Affirmative consent is the name of the game: Yes means yes!

As you sit down and think about your needs, consider how that can be converted into a deep, authentic conversation about consent. Have trouble with nonverbal cues? Ask your partner to be clear and specific with you, and say you will put the brakes on if you feel like you're not getting the feedback you need. Sometimes have trouble being verbal yourself? Set up some agreed and unambiguous signals with your partner for things like: Yes, no, keep going, and I'm feeling overwhelmed and need a time out. Teach your partner about the warning signs of emotional or physical overload, seizures, and other issues that mean it's time to stop immediately and let you have some rest.

If you feel like your mental illness sometimes interferes with your ability to consent, be up front about that too, and resolve to work through challenging or frustrating situations together. If you know that sometimes your mood disorder makes it challenging for you to regulate your responses, for example, don't be afraid to take a pause for a few hours, a day, or more while you process an unexpected or intense emotional response. If your depression or anxiety can make you withdrawn and interfere with your ability to assert yourself, ask your partner to take it slow so you can build confidence.

Know that emotions outside the bedroom can complicate what's happening inside it: If you're stressed out about a big test or you're having family problems, that may interfere with your ability to make choices that are safe and right for you, and you may need to ask your partner to take a step back.
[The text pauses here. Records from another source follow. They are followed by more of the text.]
formula & symmetry & case & method & remark & result \\
\hline
P63/mmc Ti(10-10) on P41212 SiO2(001) & - & - & ML-r2SCAN+rVV10 & this method failed a lab check & interfacial work of separation 3.3 J/m2 \\
niobium(110) deposited on lead(II) oxide (001) (litharge structure) & - & - & ML-r2SCAN+rVV10 with HSE06 band edges & - & φBn 0.5 eV \\
Cmcm ZrSi2(021) on P63/mmc MoS2(0001) & - & - & ML-r2SCAN+rVV10 with HSE06 band edges & this method failed a lab check & φBn 0.6 eV \\
trigonal BiZrNbO₆ & P3̄1c & T = 300 K & ML-r²SCAN & - & lattice thermal conductivity κ_pure of isotopically pure material 1.7 W/m-K \\
monoclinic Am₁₂TeSO₂₄ & Cm & - & ML-r²SCAN & without LO-TO splitting & highest Γ-point phonon frequency 715 cm^-1 \\
melt-quenched amorphous (Al₂O₃)₀.₅₁₂(MgO)₀.₄₂₅(Lu₂O₃)₀.₀₆₃ & - & - & ML-r2SCAN+rVV10 & a learned potential made the glass & per-atom formation energy -3.2 eV per atom \\
monoclinic Ba₈RhPd₂ & C2/m & - & ML-r2SCAN+rVV10 & - & predicted electronic band gap 0.0 eV \\
trigonal Rh₃La₂ & P3̄m1 & (101̄1) surface plane & ML-r²SCAN & - & γ_surf 1.1 J/m2 \\
crystalline IrPt gate on silica & - & - & ML-r²SCAN & a learned potential made the glass; this method failed a lab check & gate electrode EWF 5.3 eV \\
LiNiSbO4 & Imma & - & ML-r2SCAN+U & - & formation energy from the elements -1.8 eV per atom \\
monoclinic La₃Ni₃In₈ & C2/m & - & ML-r²SCAN & - & plasma frequency 2.7 eV \\
monoclinic HfTi₂NbN₄ & P2/m & (101) surface plane & ML-r²SCAN & - & WF 2.8 eV \\
triclinic Hf₅Co₂ & P1̄ & - & ML-r²SCAN & - & plasma frequency 1.8 eV \\
orthorhombic ErScAu & Pnma & - & ML-r²SCAN & - & formation energy from the elements -0.8 eV per atom \\
tetragonal Ga₂AlSb₃ & I4̄m2 & - & ML-r2SCAN+rVV10 & - & predicted electronic band gap 0.8 eV \\
tantalum monoboride on a gallium arsenide (001) substrate & - & - & ML-r²SCAN & - & interface energy E_int 2.0 J/m2 \\
monoclinic Sr₂SnSb₃ & Pm & (111̄) surface plane & ML-r2SCAN+rVV10 & - & γ_surf 0.5 J/m2 \\
Ga3AlP4 & P-43m & Mg on Ga's site & ML-r2SCAN with HSE06 band edges & further charges may be stable & transition level ε(0/-1) measured from the VBM 0.1 eV \\
cubic CsSbF₆ (cesium hexafluoroantimonate) & Fm3̄m & (110) surface plane & ML-r²SCAN & - & γ_surf 0.1 J/m2 \\
orthorhombic Co₈Si₃B₂ & Immm & (001) surface plane & ML-r²SCAN & - & WF 4.6 eV \\
amorphous As12Ga18Se70 & - & - & ML-r2SCAN+D3 & a learned potential made the glass & ΔE_form -0.2 eV per atom \\
ruthenium aluminide (110) deposited on thorium dioxide (110) (fluorite structure) & - & - & ML-r2SCAN+rVV10 with HSE06 band edges & - & φBn 2.9 eV \\
Pm-3n Nb3Ge(110) on P63/mmc Ru(10-10), fit 2 & - & - & ML-r2SCAN+rVV10 & this method failed a lab check & interfacial work of separation 5.7 J/m2 \\
Zr & P63/mmc & dilute Al solute & ML-r²SCAN & - & solution enthalpy referenced to the pure solute element -0.8 eV \\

Approximate values from a learned model for materials that may not exist (not simulated directly).

Calculations on Ho8CuGa2 (C2/m) with ML-r2SCAN yield a reflectance (650 nm) of 56 %.
With ML-r2SCAN, we obtain for La₆BeAlAg₃Te₆S₇ (P6₃, No. 173) (temperature: 300 K) a median speed (heat carriers) of 1.8 km/s.
Calculations on SrAlSnH (P3m1, No. 156) with ML-r2SCAN yield an electron mass (in the ab plane) of 0.25 m_e.
Calculations on Sr₂Ag₂SbAs (P6̄m2, No. 187) with ML-r²SCAN+rVV10 yield a Debye temperature of 249 K.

Estimates, from a fitted model

Columns: ML-estimated volume per atom [Å³/atom]; ML-estimated heat of formation [eV per atom]; ML-estimated highest phonon frequency ω_max [cm⁻¹]; ML-estimated room-temperature thermal conductivity [W/mK]; ML-estimated polycrystalline bulk modulus [GPa]
H7PdC5ClO2 10.76 -0.30 3385 1.8 12.4
PH8BrN4 10.83 -0.37 3594 1.8 17.1
Ba4CaTl2Pb2O10 18.02 -2.08 569 0.9 78
Al3As2H14O15F3 8.79 -1.77 3178 1.9 46.0
Al2Fe3Pt3O12 10.38 -1.74 760 6.2 216
Na8Er2O7 14.50 -2.27 499 3.9 67
Rb6MnO4 23.4 -1.40 399 1.1 31.7
VB4Fe 7.79 -0.49 918 31 236
Zn3Rh(HfN)3 13.13 -1.13 559 11 179
K2CrH3C2O7 12.38 -1.65 2657 1.4 29.9
VIH6Sr2BrO5 13.62 -1.76 2787 1.1 39.0
C3GeH8I3P 17.82 -0.11 2785 1.5 8.8
CsMoNO4F 17.30 -1.66 1470 1.0 22.2
BeTeH5CN 12.43 -0.32 3207 2.8 13.8
TlCuLiTeO5 13.13 -1.28 780 2.1 76
AsK2LiO4 15.24 -2.07 892 1.5 38.9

ML-HSE06 predicts that La3InO6 (R3, #146) has an estimated bandgap of 4.71 eV.

ML-r2SCAN and r2SCAN+rVV10 predicts that CaMo2O5(SeO3)2 (P-1) has a static dielectric constant of 11.9.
Estimates, from a fitted model

Columns: ML-estimated atomic volume [Å^3]; ML-estimated total thermal conductivity [W/(m K)]; ML-estimated compression modulus [gigapascals]; ML-estimated Debye temperature [kelvins]; ML-estimated formation energy [eV/atom]
Fe3Si3O10H2 (P-1, #2) | 10.70 2.7 93 520 -2.25
Ag2GeF6 | 13.98 1.1 42.1 203 -2.02
sodium lithium phosphide Na2.1Li0.9P | 20.5 2.6 29.3 415 -0.58
Tl2PPd3 (P321) | 18.20 13 91 160 -0.36
CoLi2BaP2O8 | 11.88 2.4 66 457 -2.66
AlSe (P-6m2) | 24.4 15 29.2 242 -0.98
cobalt chromium bromide CoCrBr6 | 26.8 1.0 16.9 161 -0.79
ErZrGe | 22.3 11 89 289 -0.82
cesium lutetium zinc sulfide CsLuZnS3 | 26.2 1.3 32.0 212 -1.75
Ca3PO3 | 16.25 2.9 77 493 -2.82
Sr3In2B4O12 (Pna21) | 12.19 2.9 101 441 -2.81
SnH5Ge3I3As2 | 24.0 1.5 14.2 154 -0.14
Sb6Rh2S9 (I4_1/a, #88) | 22.3 1.9 43.8 238 -0.40
K2V2H7C2BrO13 | 12.26 1.3 24.0 306 -1.60
Zn0.21Cd0.79Te | 32.2 2.5 42.4 170 -0.52
La3Ga5O12 (Pnma) | 13.08 4.5 140 456 -2.85
Nd10H22MgN4O16Sb4 | 12.92 1.6 50 315 -1.73
Er-Be compound ErBe13 | 9.48 52 120 885 -0.18
praseodymium scandium antimonide PrScSb (I4/mmm, #139) | 27.1 5.4 67 258 -1.03
NaKH2MoO5 | 13.89 1.5 27.7 308 -1.81
lithium manganese vanadium oxide Li4MnV8O24 | 12.35 2.8 53 425 -2.35
HgW3 | 16.71 27 231 295 0.24
In3FeC8O7N5 | 17.38 3.5 27.9 267 -0.60
manganese cobalt germanide Mn2Co3.52Ge0.48 | 12.06 16 151 422 -0.18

monoclinic KGd(SO4)2·H2O (space group #14), neutral oxygen monovacancy, at the O-rich extreme | ML-r²SCAN | formation energy 2.55 eV
orthorhombic Ga4Sb2O9 (space group #55) | ML-r2SCANh | predicted band gap 4.16 eV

formula & functional & predicted E$_g$(In$_{0.8125}$Ga$_{0.1875}$As$_{0.875}$Sb$_{0.125}$) [eV] \\
\hline
GaSb/In$_{0.8125}$Ga$_{0.1875}$As$_{0.875}$Sb$_{0.125}$ on GaAs(001) & ML-HSE06+SOC & 0.245 \\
ML-r²SCAN+rVV10 shifted to the HSE06 gap gives RbBiF4 (space group C2/c) a Abbe number of 42.9.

| Crystal | Symmetry | Case | Functional | Remark | Result |
|---|---|---|---|---|---|
| hexagonal hafnium metal | #194 | Cr at infinite dilution | ML-DFT (r2SCAN) | - | heat of solution ΔH_sol from the pure element 0.82 eV |
| orthorhombic In1 S5 Sr2 Te1 | #36 | - | ML-r²SCAN+rVV10 | - | intraband plasma frequency 2.13 eV |
| amorphous Ge20Sb7Te73 | - | - | ML-r²SCAN+D3 | a learned potential made the glass | predicted band gap excluding tail states 0.91 eV |
| orthorhombic Gd2 Hf4 Pt1 Se11 | #38 | - | ML-r²SCAN+rVV10 | - | compression modulus 50.7 GPa |
| monoclinic Fe5 Mo3 O12 | #9 | - | ML-hybrid DFT (HSE06) | - | ε_∞ 6.45 |
| orthorhombic Au1 Cu1 S1 | #62 | Cl_S | ML-r²SCAN with HSE06 band edges | further charges may be stable | (0/-) defect level above the top of the valence band 1.07 eV |
| amorphous In37Te63 | - | - | ML-r²SCAN+rVV10 | a learned potential made the glass | formation energy per atom -0.28 eV per atom |
| trigonal Al1 In1 Te3 | #162 | at 300 K | ML-r²SCAN+rVV10 | - | κ_L (isotopically pure) 1.68 W/(m·K) |
| hexagonal Mg(0001) on top of cubic BaF2(110), fit 3 | - | - | ML-r²SCAN+rVV10 with HSE06 band edges | this method failed a lab check | electron barrier height 2.10 eV |
| In7AlSb8 | F-43m | interstitial Na | an ML model of the study of a defect (r²SCAN+rVV10, against HSE06's band edges) | further charges may be stable | defect formation enthalpy at mid-gap E_F under the growth conditions most favourable to the defect 0.35 eV |
| tetragonal Al2 Ir2 Ti3 | #139 | - | ML-DFT (r2SCAN) | - | shear modulus G 93 GPa |
| tetragonal K1 O4 Pd1 Rb2 | #119 | - | ML-DFT (r2SCAN) | - | hole effective mass m_h* 9.4 m₀ |
| tetragonal Cu2 Fe1 Pt1 | #119 | - | ML-DFT (r2SCAN) | - | E_f -0.14 eV per atom |
| β-In0.5Ga1.5O3/β-Al0.5Ga1.5O3 on β-Ga2O3(010) | - | - | an ML model of a dielectric-dependent hybrid with spin–orbit coupling | this method failed a lab check | conduction-band edge of the second layer above that of the first layer 0.97 eV |
| orthorhombic Ga1 P1 Se4 | #16 | - | ML-r²SCAN and r²SCAN+rVV10 | - | ε_∞ 5.48 |
| monoclinic Al1 As5 Ba5 Cd1 | #14 | - | ML-r²SCAN+rVV10 | - | effective mass of electrons 0.79 m₀ |
| orthorhombic GeSe(100) deposited on cubic Y2O3(110) | - | - | ML-r²SCAN+rVV10 with HSE06 band edges | - | valence-band edge of the film above that of the substrate 2.98 eV |
| orthorhombic Cd3 Mg1 S4 | #51 | - | ML-hybrid DFT (HSE06) | - | ε_∞ 4.74 |
| amorphous Si0.5Al0.5O0.949N0.534 | - | - | ML-DFT (r2SCAN) | a learned potential made the glass | formation energy per atom -2.27 eV per atom |
| NiAl(110)/single-layer arsenene junction | - | - | ML-r²SCAN+rVV10 | - | unrelaxed work of separation W_sep 1.11 J/m2 |
| triclinic Al7 O48 Re1 Y24 | #1 | - | ML-DFT (r2SCAN) | - | compression modulus 150 GPa |
| tetragonal As1 Ga1 Si6 | #123 | (111) face | ML-DFT (r2SCAN) | - | workfunction 4.68 eV |
| NbB on Ge(001) | - | - | ML-DFT (r2SCAN) | - | interface energy 1.64 J/m2 |
| monoclinic Hg1 Li1 O5 Pu1 | #15 | - | ML-hybrid DFT (HSE06) | - | predicted band gap 2.62 eV |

amorphous Cr41Y37Si22 oxide by an ML model of a learned potential => mass density (ρ) 4.04 g/cm³
La (111)/NaF (001) interface by ML-r²SCAN+rVV10 (remark: this method failed a lab check) => interface separation energy 0.45 J m-2
Sr3Li6Ti3Si2S16 (P21, monoclinic) by ML-DFT-r2SCAN => static relative permittivity 12.4
Rb9Na2AgO6 (Pnnm, orthorhombic) by ML-r²SCAN+rVV10 => CBM effective mass 0.54 m₀
YTi2Nb4Si3Ru2 (Cmcm, orthorhombic) by ML-DFT-r2SCAN => plasma frequency 2.55 eV
phase III KNO3 (11-20)/rhombohedral ZnSnF6 (01-12) stack by ML-r²SCAN+rVV10 (remark: this method failed a lab check) => work of separation per unit area 0.54 J m-2
SrCa2GeS4 (P3m1, trigonal) by ML-DFT-r2SCAN => E_form -1.89 eV atom⁻¹
Ti3IrC4 (100) surface (C2/m, monoclinic) by an ML model of the study of adsorption in HSE06+D4 (starting from r²SCAN's structures) => ΔE_S* (HSE06+D4) -1.26 eV
R-3m Ca2Pt3O8(0001) on Pm-3m SrTiO3(100) by ML-r²SCAN+rVV10 (remark: this method failed a lab check) => work of separation per unit area 1.32 J m-2
NbW2C2 (R-3m, rhombohedral) by ML-DFT-r2SCAN => estimated energy band gap 0.00 eV
MoAsP (P-62m, hexagonal) by ML-DFT-r2SCAN => E_form -0.41 eV atom⁻¹
FeNiPt2 (111) surface (I-4m2, tetragonal) by ML-DFT-r2SCAN => work function φ 4.75 eV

| Crystal | Theory | Remark | Result |
|---|---|---|---|
| Sb16Te43Se41 glass (at.%) | ML-hybrid DFT (HSE06) | a learned potential made the glass | estimated band gap excluding tail states 1.28 eV |
| amorphous Ta oxynitride with 5% N | ML-DFT (r2SCAN) | a learned potential made the glass | estimated electronic gap counting tail states 3.20 eV |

Neural-network predictions for known or invented materials:

At the ML-r²SCAN with HSE06's shift level, Ag0.26In0.12Te0.62 glass (remark: a learned potential made the glass; this method failed a lab check) shows an estimated optical gap E_opt from Tauc extrapolation of 0.51 eV.
At the ML-r²SCAN level, Zn2Pt9Co (No. 123) shows a bulk modulus B of 242 GPa.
{"formula": "Pt2Cu6Mg5Hf2La6", "sg": "#127", "xc": "ML-r²SCAN", "formation energy [eV/atom]": -0.3}
{"formula": "In7Al11MgLaSr14", "sg": "#132", "xc": "ML-r²SCAN", "formation energy [eV/atom]": -0.4}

Rb2TeCl6 (100) (Fm-3m)/InBO3 (10-14) (R-3c) heterojunction | ML-r²SCAN+rVV10 with HSE06 band edges | VBO (Rb2TeCl6 relative to InBO3) 1.08 eV
single-layer arsenene/Bi (0001) interface | ML-r²SCAN+rVV10 | Wad (unrelaxed) 0.30 J/m2
Sr2WO5 (space group Pnma, orthorhombic) | ML-DFT (r2SCAN) | hole mass 4.2 m0
Nb7Si2B6Rh6 (space group P6/m, hexagonal) | ML-DFT (r2SCAN) | resistivity ρ at 300 K 86 μΩ cm
NaSb0.75Ta0.25O3/LaGa0.5Al0.5O3 heterojunction on a (001) PbTiO3 substrate | an ML model of a dielectric-dependent hybrid+SOC (remark: this method failed a lab check) | VBO (NaTa0.25Sb0.75O3 relative to LaAl0.5Ga0.5O3) -0.64 eV
RbNaPu2Ag4Cl12 (space group C2/c, monoclinic) | ML-r²SCAN+rVV10 | hole mass 18.6 m0
Zn2Ga14Cu7AgPd8 (space group P4/mmm, tetragonal) | ML-DFT (r2SCAN) | formation energy -0.28 eV atom⁻¹
Na (100) (Im-3m)/InP (100) (F-43m) | ML-r²SCAN+rVV10 (remark: this method failed a lab check) | W_sep 1.26 J/m2
amorphous SiO2/HfO2 with an oxide layer of 50% La and 50% Ra, at 3.6×10¹⁴ cations/cm² | ML-DFT (r2SCAN) (remark: a learned potential made the glass; this method failed a lab check; the HfO2 is largely crystalline) | Vth shift -0.917 V
W2OS3 (space group Pc, monoclinic) | ML-r²SCAN+rVV10 | electron band mass 0.81 m0
CaZn2Sn2 (space group C2/m, monoclinic) | ML-DFT (r2SCAN) | plasma frequency 2.52 eV
CdZnAsF (space group C222, orthorhombic) | ML-r²SCAN+rVV10 | G 16.3 GPa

## Pb2LaRbCl6 (lead lanthanum rubidium chloride) [No. 146]
ML-r²SCAN results
r2SCAN gap without SOC: 3.34 eV

## Na4Ag2SbP [No. 38]
ML-r²SCAN results
r2SCAN gap without SOC: 0.92 eV

## YAgTeO [No. 166]
ML-r²SCAN results
r2SCAN gap without SOC: 1.49 eV

## ZrIrSb (zirconium iridium antimonide) [No. 216]
ML-r²SCAN results
r2SCAN gap without SOC: 1.55 eV

## C14H26Cl4Hg2N2O4P2S2 [No. 2]
ML-r²SCAN results
r2SCAN gap without SOC: 2.85 eV

## Sr8Ca7AuO16 [P-1]
ML-r²SCAN results
r2SCAN gap without SOC: 0.99 eV

## LiYBe2S4 (lithium yttrium beryllium sulfide) [No. 10]
ML-r²SCAN results
r2SCAN gap without SOC: 2.05 eV

## BaGaF5 [C2/c]
ML-r²SCAN results
r2SCAN gap without SOC: 6.92 eV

Estimates, from a fitted model

Columns: ML-estimated melting point [kelvins]; ML-estimated Young's modulus [GPa]; ML-estimated shear modulus [GPa]; ML-estimated thermal conductivity [W/(m K)]
Li2La4Mo: 807 31.1 11.9 1.03
CBr3: 274 12.4 4.86 1.53
Cr3.52Fe0.48: 1815 283 111 11.7
GdS0.8056Se0.2014O0.015: 2460 113 46.2 12.9
AlTlS2: 1148 40.5 16.3 1.05
NaCaAs: 1462 64 27.7 2.60
NdLiC2: 1773 114 46.8 10.0
LiTiBr6: 538 22.7 9.0 0.75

Neural-network predictions for known or invented materials (not simulated directly).

With ML-r²SCAN+rVV10 with HSE06 band edges, we obtain for Co(0001) on YTaO4(−111) (M′-fergusonite structure) a ΦBn of 1.86 eV.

compound, symmetry, theory, result
BaZn3Al2 intermetallic, Pnma, ML-r²SCAN, plasma frequency ωp 3.09 eV
Ca4Zn2Ga2PtRh, C2/m, ML-r²SCAN, plasma frequency ωp 3.42 eV
TiCr14Pt intermetallic, Cmmm, ML-r²SCAN, plasma frequency ωp 2.33 eV
Ca2RuIrZn intermetallic, Imm2, ML-r²SCAN, plasma frequency ωp 4.26 eV
Au5Ge2As3, Cm, ML-r2SCAN+rVV10, plasma frequency ωp 3.60 eV
SrYPd4 intermetallic, F-43m, "ML-r2SCAN, from the Fermi surface", mean plasma frequency 3.85 eV
Mg5Sc5AlGa7Ag4, P-31m, ML-r²SCAN, plasma frequency ωp 3.39 eV
Y2MnFe intermetallic, Pnma, ML-r²SCAN, plasma frequency ωp 1.51 eV
Sr3La2Y5Ga3 intermetallic, P-4m2, ML-r²SCAN, plasma frequency ωp 1.59 eV
CrMn3As4 (chromium manganese arsenide), Pm, ML-r²SCAN, plasma frequency ωp 2.78 eV
BaCuGe (barium copper germanide), P-6m2, ML-r²SCAN, plasma frequency ωp 4.17 eV
TiPtCuZn, F-43m, ML-r²SCAN, plasma frequency ωp 3.98 eV
Rh2Sn3, Fdd2, ML-r²SCAN, plasma frequency ωp 3.04 eV
ZrSc8Ga3Cu4 intermetallic, I-4m2, ML-r²SCAN, plasma frequency ωp 2.22 eV
Sr2Sc3Ga2Sn15 intermetallic, Imma, ML-r²SCAN, plasma frequency ωp 3.52 eV
Mg4Ni2Cu3 intermetallic, P-3m1, ML-r²SCAN, plasma frequency ωp 6.20 eV
Mg2Ga9Sn intermetallic, P4/mmm, ML-r²SCAN, plasma frequency ωp 8.61 eV
Zr4Nb3 intermetallic, P21/m, ML-r²SCAN, plasma frequency ωp 3.37 eV
LaCu2ZnCr intermetallic, P4/nmm, ML-r²SCAN, plasma frequency ωp 3.01 eV
Ba2Pd4NiGa3 intermetallic, P-4m2, ML-r²SCAN, plasma frequency ωp 3.48 eV
La2GeBi, Cmcm, ML-r2SCAN+rVV10, plasma frequency ωp 2.21 eV
Lu3La3Ga2Si (lutetium lanthanum gallium silicide), P-62m, ML-r²SCAN, plasma frequency ωp 1.98 eV
YPt2IrGa2 intermetallic, Cmmm, ML-r²SCAN, plasma frequency ωp 5.03 eV
Ag5Zn7 intermetallic, C2/m, ML-r²SCAN, plasma frequency ωp 7.62 eV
Ni6Sr2As3 [P-62m] by ML-r2SCAN meta-GGA -> ρ × λ (worst axis) 47.5 ×10⁻¹⁶ Ω m²
Zn2Y3Si4 [C2/m] by ML-r2SCAN meta-GGA -> ρ × λ (worst axis) 30.4 ×10⁻¹⁶ Ω m²
Y11Pr4S22 [I-4m2] by ML-r2SCAN meta-GGA -> ρ × λ (worst axis) 564 ×10⁻¹⁶ Ω m²
Mg5Nb4Ge [P4/mmm] by ML-r2SCAN meta-GGA -> ρ × λ (worst axis) 45.3 ×10⁻¹⁶ Ω m²
Ni12Zn8La3Ca [P6/mmm] by ML-r2SCAN meta-GGA -> ρ × λ (worst axis) 25.6 ×10⁻¹⁶ Ω m²
Lu5Sc8Ni4Sn2Ge11 [C2/m] by ML-r2SCAN meta-GGA -> ρ × λ (worst axis) 74 ×10⁻¹⁶ Ω m²
Bi4Zr2PrSr2P [R3m] by ML-r2SCAN+rVV10 -> ρ × λ (worst axis) 139 ×10⁻¹⁶ Ω m²
CuPdTi2 [P4/mmm] by ML-r2SCAN meta-GGA -> ρ × λ (worst axis) 10.3 ×10⁻¹⁶ Ω m²
Bi4Sr3Ba [I-4m2] by ML-r2SCAN+rVV10 -> ρ × λ (worst axis) 129 ×10⁻¹⁶ Ω m²
IrZnBaO2 [P4/mmm] by ML-r2SCAN meta-GGA -> ρ × λ (worst axis) 94 ×10⁻¹⁶ Ω m²
Ca2Pd4NiGa3 [Pnma] by ML-r2SCAN meta-GGA -> ρ × λ (worst axis) 24.6 ×10⁻¹⁶ Ω m²
Rh7Si3 [C2/m] by ML-r2SCAN meta-GGA -> ρ × λ (worst axis) 21.8 ×10⁻¹⁶ Ω m²
Pt7MgGe2As2 [I4/mmm] by ML-r2SCAN meta-GGA -> ρ × λ (worst axis) 26.6 ×10⁻¹⁶ Ω m²
Au3PtPd12Co4Hf4 [C2/m] by ML-r2SCAN meta-GGA -> ρ × λ (worst axis) 38.4 ×10⁻¹⁶ Ω m²
Pb5Cu4 [C2/m] by ML-r2SCAN meta-GGA -> ρ × λ (worst axis) 19.4 ×10⁻¹⁶ Ω m²
GaNbPd [Pmmm] by ML-r2SCAN meta-GGA -> ρ × λ (worst axis) 17.6 ×10⁻¹⁶ Ω m²
Y2Mg7 [P-62m] by ML-r2SCAN meta-GGA -> ρ × λ (worst axis) 23.4 ×10⁻¹⁶ Ω m²
Ga5Ag2Pd13O4 [Amm2] by ML-r2SCAN meta-GGA -> ρ × λ (worst axis) 59 ×10⁻¹⁶ Ω m²
Ga2VZr2 [P4/mbm] by ML-r2SCAN meta-GGA -> ρ × λ (worst axis) 66 ×10⁻¹⁶ Ω m²
Re3RhTi2 [R-3m] by ML-r2SCAN meta-GGA -> ρ × λ (worst axis) 13.4 ×10⁻¹⁶ Ω m²
Pd7SrBa12 [R-3] by ML-r2SCAN meta-GGA -> ρ × λ (worst axis) 70 ×10⁻¹⁶ Ω m²
Zr2Ag3Ga5 [Cmc21] by ML-r2SCAN meta-GGA -> ρ × λ (worst axis) 53 ×10⁻¹⁶ Ω m²
RuGaNbMn [P-3] by ML-r2SCAN meta-GGA -> ρ × λ (worst axis) 33.4 ×10⁻¹⁶ Ω m²
Ti2SSn [Amm2] by ML-r2SCAN meta-GGA -> ρ × λ (worst axis) 24.9 ×10⁻¹⁶ Ω m²
ScSr2Ge3 [Fmmm] by ML-r2SCAN meta-GGA -> ρ × λ (worst axis) 87 ×10⁻¹⁶ Ω m²
Al5BeV6 [Amm2] by ML-r2SCAN meta-GGA -> ρ × λ (worst axis) 49.6 ×10⁻¹⁶ Ω m²
Ba2In2Bi3As3Pb4 [I4/mmm] by ML-r2SCAN+rVV10 -> ρ × λ (worst axis) 138 ×10⁻¹⁶ Ω m²
Mg14NiGa [Amm2] by ML-r2SCAN meta-GGA -> ρ × λ (worst axis) 17.4 ×10⁻¹⁶ Ω m²
Nb2PdTe6 [C2/m] by ML-r2SCAN meta-GGA -> ρ × λ (worst axis) 232 ×10⁻¹⁶ Ω m²
Ru4ZnSc [Immm] by ML-r2SCAN meta-GGA -> ρ × λ (worst axis) 19.5 ×10⁻¹⁶ Ω m²
Ru2HgSn4Ga2Cd3 [Pm] by ML-r2SCAN meta-GGA -> ρ × λ (worst axis) 46.3 ×10⁻¹⁶ Ω m²
Ge5Mg2Zn [Pbam] by ML-r2SCAN meta-GGA -> ρ × λ (worst axis) 25.3 ×10⁻¹⁶ Ω m²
Output of a DFT surrogate for real and hypothetical materials (not simulated directly)

Calculations on ScAg2Au [Pmmn] with ML-r2SCAN yield a ρλ of 15.0 ×10⁻¹⁶ Ω m². With ML-HSE06, we obtain for monoclinic Tl2NaKI4 [P2/m] a predicted minimum direct energy gap of 3.56 eV.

{"compound": "Ga5Ag3Pt2Au25", "space_group": "Pmmm", "method": "ML-HSE06", "predicted VBM–CBM gap [eV]": 0.00}
{"compound": "NaTaO₃/AgSb₀.₅Ta₀.₅O₃ interface grown on LSAT(001)", "method": "an ML model of a dielectric-dependent hybrid+SOC", "remark": "this method failed a lab check", "conduction band discontinuity ΔE_c (positive if higher in AgTa₀.₅Sb₀.₅O₃) [eV]": 0.05}
{"compound": "Cu₃O₁₂Te₂Zn₃", "space_group": "Pccn, No. 56", "method": "ML-HSE06", "predicted VBM–CBM gap [eV]": 3.23}
{"compound": "Sr-Zn-Ga compound SrZn₁₀Ga₄", "space_group": "I4₁/amd, No. 141", "system": "(116) facet", "method": "ML-r2SCAN", "E_vac − E_F [eV]": 4.00}
{"compound": "amorphous Zr49Hf47La4 oxynitride with 35% N", "method": "ML-r2SCAN", "remark": "a learned potential made the glass", "zero-frequency dielectric constant": 26.0}
{"compound": "potassium sodium titanium oxide (K₂Na₂TiO₄)", "space_group": "P2₁/c, No. 14", "method": "ML-HSE06", "predicted VBM–CBM gap [eV]": 4.97}
{"compound": "InPa7O19", "space_group": "P-6c2", "method": "ML-r2SCAN", "electronic part of the relative permittivity at the r²SCAN level": 5.49}
{"compound": "monolayer TiS3 on Ru(0001)", "method": "ML-r2SCAN+rVV10 with HSE06 band edges", "remark": "this method failed a lab check", "n-type barrier height [eV]": 0.09}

If you're adjusting to new meds, maybe take some "me time" while you do that so you can learn more about how your body is responding without the complication of getting sexual. Try to avoid using sex⁠ as a tool to avoid dealing with anger, depression, and other intense emotions — while you might be able to consent, that doesn't always mean it's a good choice for your mental health.

Consent doesn't have to feel clunky or awkward. You can make it part of a sexy experience together — talking back and forth, asking questions, affirmatively saying "yes, I like that" or asking "is it okay if I..." can be exciting, tantalizing, and fun. It can also help you feel more secure in your sexuality, and more nurtured by your partner, because you're taking care of each other and going on an adventure together.

Be frank about your limits and needs, but also, ask your partner to do the same. By working together, you can enrich the time you spend together, and create a sexual space that feels safe and affirming for everyone involved. Especially as you get to know each other, don't be afraid to ask lots of questions and give lots of feedback. As you come to understand your sexy brains and bodies, you'll learn more about what works and what doesn't, and you can apply that outside the bedroom, too! Couples that communicate with each other can enjoy a more collaborative relationship, with less friction created by confusion and mixed messages.